I normally don't comment. But as a former Taxi Driver... Most places do not have Partitions. Most places have Laws on the Taxi preventing doors that can not be unlocked. And Often Laws against Self Locking doors in Taxis. Taxi Drivers are Vetted. They Must undergo a check of Arrest record, and Much more. They must obtain a license above Regular driver, and licenses from City and County, Each with it's own Check of the person. The One rule I will toss, Don't ride with Non American drivers. If they are not from the Americas (Plural) Stay out of the Cab. Police in Most places work Very Closely with Cab Drivers. Why? Because If We can't handle it, They Can. So We Also Back their Ass. Often with Force they Can't use, and Ooop's I'm So Sorry, I'm just a Cab Driver I, only Drive a Minimum of 12 hours a day in the Worst conditions, I can't control my car well. I didn't Mean to Bump you, Block you In... Yes I used that In Court. The Judge Was Laughing, Charges were Not against Me. While I do admit that there are a chunk of Drivers that will Do what they can to Cheat the System and the passenger, Most will not Out Right Steal from you, or Rob you, IF they are from the Americas. One thing I will Brag on. I was one of 6 drivers in this city that was on call 24/7 to assist with, and Drive women to a, non disclosed to the public, facility. A Cop can not beat the Crap out of the Abusive boyfriend/Husband, unless he has a Weapon... I did. Did not get charged, Did show up as a Witness to his abuse, Was asked by the defense what I did. I smiled and Stated that I had the right to defend self and Others against physical attack, and That I exercised that right... Because I thought he was trying to Rob me. Again the Judge Laughed. Oh Guess who Doesn't have Any of that? Uber and Lyft. A serial rapist let out Time and again... Can be an Uber, or Lyft driver. A Multi Arrested Thief, Can be an Uber and or Lyft driver. (End Rant)
Rental car all the way. I prefer to have control over my own conveyance thanks, especially after being stuck waiting for a taxi while my FIL was dying.
For all of you who travel to the rest of the Anglosphere. For all that is holy, do not hire a car. Do not hire a camper van. Fly to where you are going — internal flights are generally ok in the Antipodes — and get to the hotel. If you have to drive, wait until the jet lag fades. You will be driving on the other side of the road on two lane roads and dealing with the more stones than you realise local population. Much better, call a friend.
Other than checking the wrong direction first (looking left-right-left, instead of right-left-right), the only real problem I had driving in England was that I kept reaching into the door map pocket to shift. :)
If you fly across the pacific to Japan you will definitely want to take public transport to start with... though maybe not during the rush hour.
Mind you none of the other options have the same risk either apart from the trusted acquaintance with poor driving skills. There are sufficiently few drugs that your rentacar will not have been used to transport them and there's not enough theft rings to worry about taxis and uber drivers reporting to them.
Admittedly renting a car is an exercise in irritating paperwork though, and some public transport has security cameras
Hmm....I don't have any friends and I don't trust acquaintances, so I guess I'm just screwed.
I do have the advantage that the only time I fly anywhere it's for work. When it's on the company's dime I don't have to scrimp on "budget" rental cars and such, so many of the issues associated with sketchy rentals aren't much of a concern.

=-=-=

__ACTIVITY__: Using the comments on taxis and rental cars, decide whether each statement agrees with them: (a) Public transport is recommended to start with for people who fly across the Pacific to Japan. (b) Internal flights in the Antipodes are generally a bad choice. (c) The person who flies only for work has to scrimp on rental cars when the company pays. For each one, please answer yes or no and quote the deciding words verbatim.

=-=-=

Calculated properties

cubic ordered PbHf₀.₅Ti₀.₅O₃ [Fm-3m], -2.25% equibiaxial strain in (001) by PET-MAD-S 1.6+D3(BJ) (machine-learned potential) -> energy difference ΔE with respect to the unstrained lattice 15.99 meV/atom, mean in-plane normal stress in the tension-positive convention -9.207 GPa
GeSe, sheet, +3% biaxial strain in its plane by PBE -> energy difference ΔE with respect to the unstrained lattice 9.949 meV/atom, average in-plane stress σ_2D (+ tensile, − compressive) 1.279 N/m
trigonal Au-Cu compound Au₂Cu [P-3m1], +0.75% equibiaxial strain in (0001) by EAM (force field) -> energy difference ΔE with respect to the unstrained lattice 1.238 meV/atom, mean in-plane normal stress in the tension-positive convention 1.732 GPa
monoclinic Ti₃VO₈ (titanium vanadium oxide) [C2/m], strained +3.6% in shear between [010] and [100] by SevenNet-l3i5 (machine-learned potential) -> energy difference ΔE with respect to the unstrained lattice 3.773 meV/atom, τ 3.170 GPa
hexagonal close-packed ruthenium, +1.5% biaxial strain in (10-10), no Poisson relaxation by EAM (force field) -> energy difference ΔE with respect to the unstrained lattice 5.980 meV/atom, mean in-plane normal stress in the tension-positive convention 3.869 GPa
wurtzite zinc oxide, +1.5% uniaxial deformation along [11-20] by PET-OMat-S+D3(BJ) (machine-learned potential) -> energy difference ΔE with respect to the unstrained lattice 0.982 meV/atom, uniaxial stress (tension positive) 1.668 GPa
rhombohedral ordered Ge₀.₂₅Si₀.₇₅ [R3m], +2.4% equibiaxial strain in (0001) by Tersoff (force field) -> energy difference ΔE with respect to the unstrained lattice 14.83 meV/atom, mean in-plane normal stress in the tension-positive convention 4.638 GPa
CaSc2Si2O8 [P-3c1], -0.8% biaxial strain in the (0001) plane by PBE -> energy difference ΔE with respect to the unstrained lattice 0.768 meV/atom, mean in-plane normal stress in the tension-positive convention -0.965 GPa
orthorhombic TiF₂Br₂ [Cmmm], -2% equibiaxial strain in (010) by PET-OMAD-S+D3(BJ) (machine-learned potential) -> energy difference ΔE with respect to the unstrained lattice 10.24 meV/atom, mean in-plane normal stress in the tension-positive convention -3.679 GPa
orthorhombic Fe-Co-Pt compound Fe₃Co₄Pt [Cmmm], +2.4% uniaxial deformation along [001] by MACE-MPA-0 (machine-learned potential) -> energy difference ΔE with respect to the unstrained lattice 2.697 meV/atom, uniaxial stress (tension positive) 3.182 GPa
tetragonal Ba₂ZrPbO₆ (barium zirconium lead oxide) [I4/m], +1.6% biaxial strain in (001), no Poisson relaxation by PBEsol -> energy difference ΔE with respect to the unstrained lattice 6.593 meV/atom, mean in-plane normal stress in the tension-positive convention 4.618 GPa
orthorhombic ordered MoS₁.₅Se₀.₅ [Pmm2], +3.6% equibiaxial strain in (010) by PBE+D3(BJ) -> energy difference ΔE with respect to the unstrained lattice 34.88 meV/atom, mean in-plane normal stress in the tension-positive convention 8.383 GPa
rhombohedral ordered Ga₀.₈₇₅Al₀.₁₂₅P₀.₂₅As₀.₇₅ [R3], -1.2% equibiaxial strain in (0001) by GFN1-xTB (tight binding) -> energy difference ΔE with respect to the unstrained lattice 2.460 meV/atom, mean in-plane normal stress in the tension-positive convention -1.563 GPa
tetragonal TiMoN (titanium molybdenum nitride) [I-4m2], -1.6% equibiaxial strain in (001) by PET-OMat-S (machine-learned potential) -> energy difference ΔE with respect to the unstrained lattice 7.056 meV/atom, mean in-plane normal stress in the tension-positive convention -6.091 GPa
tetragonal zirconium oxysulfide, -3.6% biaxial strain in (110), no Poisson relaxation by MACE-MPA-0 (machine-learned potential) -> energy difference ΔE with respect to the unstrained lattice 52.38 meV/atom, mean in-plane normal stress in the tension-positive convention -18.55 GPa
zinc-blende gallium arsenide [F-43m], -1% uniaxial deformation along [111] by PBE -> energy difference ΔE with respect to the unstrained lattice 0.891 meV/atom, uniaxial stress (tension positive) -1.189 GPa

=-=-=

__EXERCISE RESPONSE__:
(a) Yes: "you will definitely want to take public transport to start with"
(b) No: "internal flights are generally ok in the Antipodes"
(c) No: "When it's on the company's dime I don't have to scrimp on "budget" rental cars and such"